For those who think that traveling always requires planning in advance, I challenge you that it’s not always the case. With internet at our fingertips, the planning can happen within minutes, instead of months. Granted, some things I did miss because tickets were sold out in advance of when I was going, or airfare at the last minute wasn’t the most affordable. I never really let that discourage me though. If something is sold out in advance, that’s usually an indicator that it is very touristy and crowded. The chance to breathe a new country’s air and witness their landscape is good enough for me; there’s plenty of off-the-beaten-path place you can discover, you just have to ask the locals.
“But income,” you might say, or “career growth!” “How can you leave a secure job for a life of aimless wandering?” “What will people think?” “What will you do with your life after?”
Let me share with you a post I found sobering – the top 5 regrets of the dying:
Yes, this is pretty sad stuff, but it’s also a good reminder to focus on the now and to stay true to yourself. If your passion is traveling, why not do it? We often set our own obstacles and convince ourselves we can’t surmount them, therefore something like traveling is just not feasible or appropriate right now. You may hate your job, but quitting it to travel sounds too risky – what if you get offered a great position in two years? Or you’ve got a family or partner that can’t join you or doesn’t support you going somewhere alone. Regardless of the reason, if you do decide to go on a journey, don’t look back or second-guess yourself.
Look, I left unsure of what to make of my life up until that point. I just knew what I was doing every day, waking up at 4:45 am to get ready and be at work by 7:00 am to perform a job I didn’t love anymore and impress people who viewed me as expendable. I knew I loved traveling and I hated limited myself to going somewhere two times a year. So I left. Just like that.

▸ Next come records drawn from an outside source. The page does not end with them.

{"compound": "cubic ScMnRh2", "space_group": "Fm-3m, no. 225", "method": "LDA", "density of states within about 0.4 eV of the Fermi level [states/eV per atom]": 0.515, "spin polarisation near the Fermi level [%]": 38.80, "largest spin moment on one atom [μB]": 3.504}
{"compound": "monoclinic NbVC", "space_group": "C2/m, no. 12", "method": "optPBE-vdW", "density of states within about 0.4 eV of the Fermi level [states/eV per atom]": 0.624}
{"compound": "monoclinic Nb3WMo6", "space_group": "P2_1/m, no. 11", "method": "HSE03", "density of states within about 0.4 eV of the Fermi level [states/eV per atom]": 0.447}
{"compound": "hexagonal Mg15Sb", "space_group": "P-6m2, no. 187", "system": "neutral vacant Mg site (site 2 of 5), supercell of 48 atoms", "method": "HSE", "density of states within about 0.4 eV of the Fermi level [states/eV per atom]": 0.348}
{"compound": "L21 MnRh2Al", "method": "BEEF-vdW", "density of states within about 0.4 eV of the Fermi level [states/eV per atom]": 0.588, "spin polarisation near the Fermi level [%]": 74.63, "largest spin moment on one atom [μB]": 3.401}
{"compound": "cubic GdAu2In", "space_group": "Fm-3m, no. 225", "system": "neutral Gd-on-In antisite, supercell of 32 atoms", "method": "r²SCAN", "density of states within about 0.4 eV of the Fermi level [states/eV per atom]": 0.401, "spin polarisation near the Fermi level [%]": -5.19, "net spin moment of the cell [μB]": 64.63, "largest spin moment on one atom [μB]": 6.845}
{"compound": "La2Ni2Ga", "space_group": "Cmmm", "method": "HSE", "density of states within about 0.4 eV of the Fermi level [states/eV per atom]": 0.567}
{"compound": "LiBa3Ta2O9", "space_group": "P-3m1", "method": "r²SCAN", "density of states within about 0.4 eV of the Fermi level [states/eV per atom]": 0.636}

I came back after 4 months from a world tour of 13 countries, hauling a heavier Osprey on my back and a fuller heart. Above all, I realized the insignificance of what we trivialize in daily life (such as working too hard, pleasing others, comparing ourselves to impossible equals, etc.). I may not have figured out what I wanted to do next, but I was more certain than ever it wasn’t what I had been doing before. And maybe that clarity of mind of what you don’t want is an important step to figuring out what you do what.
And so, consider where you are in life and think if traveling is what you really want to do. You’ll find that justifying or rationalizing your thinking is a learned skill, and as humans, we are innately irrational – so don’t be afraid of letting your instincts drive your decisions to travel. You’ll be glad you did!